Next week in Washington, D.C., the cable industry will gather for NCTA's annual trade show. Beyond providing a platform for companies to meet and promote new products, the event gives cable executives an excuse to drop in on Washington and talk policy with legislators and regulators.
What does this have to do with online video? A lot, depending on whom you ask.
This week, leading cable stock analyst Craig Moffett, now producing investment research at his own firm, Moffett Research, spelled out his theses on the cable and satellite sector for the next decade. For cable stocks to remain great investments, he argued, cable operators must maintain profit margins on video programming--even when that video is delivered over the Internet. HD video is a notorious bandwidth hog, and recent surveys indicate that traffic from companies like Netflix (Nasdaq: NFLX) is dominant on wireline broadband networks during peak usage.
In the best-case scenario for cable investors, cable operators would charge broadband subscribers an extra fee based on the amount of traffic they consume.

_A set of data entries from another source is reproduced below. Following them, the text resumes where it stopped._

- Sc2GeS4 (#62), holes: r2SCAN with spin–orbit coupling Seebeck coefficient at 900 K (doping 1e+18 per cm³) 622 μV/K, Seebeck coefficient at 900 K (doping 1e+19 per cm³) 426 μV/K, Seebeck coefficient at 900 K (doping 1e+20 per cm³) 240 μV/K, Seebeck coefficient at 900 K (doping 1e+21 per cm³) 102 μV/K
First-principles data

formula & space group & case & method & remark & result & experiment \\
\hline
3R-MoSe$_2$ & - & 2D sheet, layer number N = 1 & LDA & doubtful & effective mass of electrons 0.57 m_0 & - \\
YSc4GaN6 & P2/m & - & PBEsol & - & unit-cell parameter a 5.517 Å; cell length b 3.184 Å; lattice parameter c 7.833 Å & - \\
Al3 As4 In1 & I4/mmm & (100) face, 5.4 Å thick layer & PBEsol & - & work function 4.93 eV & - \\
Ag2 In1 Sb1 & Pmm2 & - & LDA & - & mean interatomic distance between indium and its 12 nearest neighbouring atoms 3.098 Å & - \\
Al6AsP2Sb3 & P31m & - & r2SCAN & - & hole effective mass m$_h$* harmonically averaged over directions 0.278 m_0; modulus of rigidity (Hill average) 38.26 GPa; Young's modulus (Voigt–Reuss–Hill average) 96.33 GPa; ω$_{max}$(Γ) of the simulation cell 409.9 1/cm; mixing enthalpy with respect to P3m1 Al$_2$AsSb and P3m1 Al$_2$PSb -0.967 meV/atom & - \\
stishovite (SiO$_2$) & P4$_2$/mnm & (001) face, 6.7 Å thick layer & PBE & - & specific surface energy 2.70 J/m2 & SiO2 (amorphous, fused silica): mean surface energy = 0.3 J/m² (approximate, solid-vapour) \\
Ge1 Si5 & Cm & neutral point defect Ge$_{Si}$ (site 5 of 10), 36-atom supercell & r2SCAN & - & theoretical widest gap in the density of states around E$_F$ 0.608 eV; theoretical energy gap between occupied and unoccupied states 0.608 eV & - \\
Cu3 Ni1 & Pm-3m & (111) face, 4.1 Å thick layer & PBE & - & specific surface energy 1.90 J/m2 & - \\
Ga1 In1 Se1 Te1 & C2 & (100) face, 12.7 Å thick layer & LDA & doubtful: it includes the strain energy of another functional's geometry & specific surface energy 0.19 J/m2 & - \\
Al1 As1 Ga3 In2 Sb5 & Cm & - & PET-OMat-S (machine-learned potential) & - & cell volume per atom 31.1 Å3/atom & - \\
Heusler TiNi$_2$Al & - & neutral point defect v$_{Al}$, 32-atom cell, chemical potentials of the pure elements & PBE & - & formation energy 3.23 eV & - \\
Li4 S1 Se1 & R-3m & - & PBE+D3 & - & theoretical widest gap in the density of states around E$_F$ 3.335 eV; theoretical energy gap between occupied and unoccupied states 3.335 eV & - \\
I1 Li4 N1 & R-3m & neutral point defect v$_{Li}$ (6-fold site), 24-atom supercell & PBE & - & largest single-site spin moment (m$_{max}$) 0.292 Bohr magnetons & - \\
Cr2CoAl & F-43m & (110) surface, 4.0 Å film & PBE & doubtful & D(E) averaged from about 0.2 eV below to about 0.2 eV above E$_F$ 1.004 states/eV per atom & - \\
fluorite EuF$_2$ & - & - & LDA & - & D(E) averaged from about 0.4 eV below to about 0.4 eV above E$_F$ 0.277 states/eV per atom; spin polarization near the Fermi level 88.50 %; largest single-site spin moment (m$_{max}$) 6.810 Bohr magnetons & - \\
rock-salt GaN & Fm-3m & (001) surface, 12.7 Å film & HSE06@PBE & - & ionization potential (IP) 5.37 eV & GaN (P63mc): ionisation energy = 7.5 eV (p-type; sum of electron affinity and band gap) \\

Simulation summary

At the r2SCAN's bands fitted to HSE06's (with spin-orbit coupling) level, Rb2Ni3S4 in Fmmm (temperature: 600, bands: hse06, doping: 21) shows a bandgap of the input band structure (HSE06 with spin-orbit coupling, negative if the bands overlap) of 2.26 eV. At the r2SCAN's bands fitted to HSE06's (with spin-orbit coupling) level, LiH in P6₃/mmc, No. 194 (temperature: 600, bands: hse06, doping: 20) shows a bandgap of the input band structure (HSE06 with spin-orbit coupling, negative if the bands overlap) of 2.74 eV.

DFT results

[DFT-PBEsol] CoNiSi4 (R-3m), neutral Ni vacancy, 24-atom cell, from the pure elements: defect formation energy = 2.84 eV
[TPSS] CoCl2 (P-3m1), sheet, 3 layers: net moment = 1.00 μB/atom
[PBE0@PBE] In₃Al₂AsSb₄ (Imm2, No. 44): calculated band gap = 1.31 eV
[DFT (LDA)] Sn₃GeO₄, two-dimensional crystal: calculated band gap = 2.27 eV
[DFT-PBEsol] hcp hafnium, Ta_Hf, 1 of 36 replaced: substitution energy = 0.61 eV
[DFT-PBE] (010) Cs₂ZrPAs surface (Immm, No. 71), film 8.0 angstroms in thickness: work function = 2.89 eV
[rev-vdW-DF2] (100) AgIn surface (C2/m, No. 12), film 14.4 angstroms in thickness (remark: doubtful: it includes the strain energy of another functional's geometry): surface energy = 0.65 J/m2
[DFT-PBEsol] (001) B20 nickel monosilicide surface (P2₁3, No. 198), film 9.0 angstroms in thickness (remark: doubtful: it includes the strain energy of another functional's geometry): surface energy = 1.19 J/m2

* gaseous Bi(SiH3)3: PBE0-D3(BJ) d(Bi-Si), centre to ligand 2.650 Å, intrinsic atomic orbital charge on the central Bi 0.02 e, Bader charge of the central Bi atom -0.08 e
Simulation summary

When GeTeSe (P1, triclinic) is calculated with r2SCAN+rVV10 and r2SCAN, the peak electromechanical coupling k² of the shear thickness mode is 9.8 %, the maximum clamped-film piezoelectric constant e31,f is 0.54 C m⁻² and the maximum energy harvesting figure of merit is 1.8 GPa.
We ran r2SCAN+rVV10 and r2SCAN on Ba2HoInSe5 (Cmc21, orthorhombic) and found that its peak electromechanical coupling k² of the shear thickness mode is 0.6 %, its maximum clamped-film piezoelectric constant e31,f is 0.23 C m⁻² and its maximum energy harvesting figure of merit is 0.49 GPa.
We ran r2SCAN on liberite (lithium beryllium silicate) and found that its peak electromechanical coupling k² of the shear thickness mode is 5.7 %, its maximum clamped-film piezoelectric constant e31,f is 0.64 C m⁻² and its maximum energy harvesting figure of merit is 6.6 GPa.
We ran r2SCAN on Lu7YO12 (I212121, orthorhombic) and found that its peak electromechanical coupling k² of the shear thickness mode is 0.0 %, its maximum clamped-film piezoelectric constant e31,f is 0.03 C m⁻² and its maximum energy harvesting figure of merit is 0.01 GPa.
We ran r2SCAN+rVV10 and r2SCAN on GeP2Se6 (R3, rhombohedral) and found that its peak electromechanical coupling k² of the shear thickness mode is 0.8 %, its maximum clamped-film piezoelectric constant e31,f is 0.26 C m⁻² and its maximum energy harvesting figure of merit is 0.43 GPa.
When ZnInF4 (P1, triclinic) is calculated with r2SCAN, the peak electromechanical coupling k² of the shear thickness mode is 7.9 %, the maximum clamped-film piezoelectric constant e31,f is 1.03 C m⁻² and the maximum energy harvesting figure of merit is 8.3 GPa.
We ran r2SCAN on sodium orthothiostannate (P-421c, tetragonal) and found that its peak electromechanical coupling k² of the shear thickness mode is 5.2 %, its maximum clamped-film piezoelectric constant e31,f is 0.27 C m⁻² and its maximum energy harvesting figure of merit is 1.0 GPa.
We ran r2SCAN on Ba7Cl2F12 (P-6, hexagonal) and found that its peak electromechanical coupling k² of the shear thickness mode is 1.7 %, its maximum clamped-film piezoelectric constant e31,f is 0.28 C m⁻² and its maximum energy harvesting figure of merit is 0.91 GPa.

But what's good for the cable investor likely will be bad for the online video industry. If usage-based pricing is broadly adopted by Internet service providers, online video distributors would see their customers charged twice. In this hypothetical situation, the retail price of a TV show rental from a provider such as iTunes or Amazon (Nasdaq: AMZN) would only represent a fraction of the actual cost to the customer. Renting a show online would generate a corresponding charge on a customer's broadband bill--kind of like using an ATM from another bank.
Online video providers should not want this to happen, and some cable operators seem to be backing away from the practice. You can read in FierceCable that Cable One said it would eliminate the data limits on its broadband service and Cablevision said it has no plans to institute usage-based pricing "at this time."
Usage-based pricing is legal, but the government could take a closer look at it in the context of some upcoming media legislation. If that happens, the online video industry shouldn't ignore what plays out in Washington. The beltway can seem remote from Silicon Valley--where much of the online video industry is concentrated--but it's worth a visit.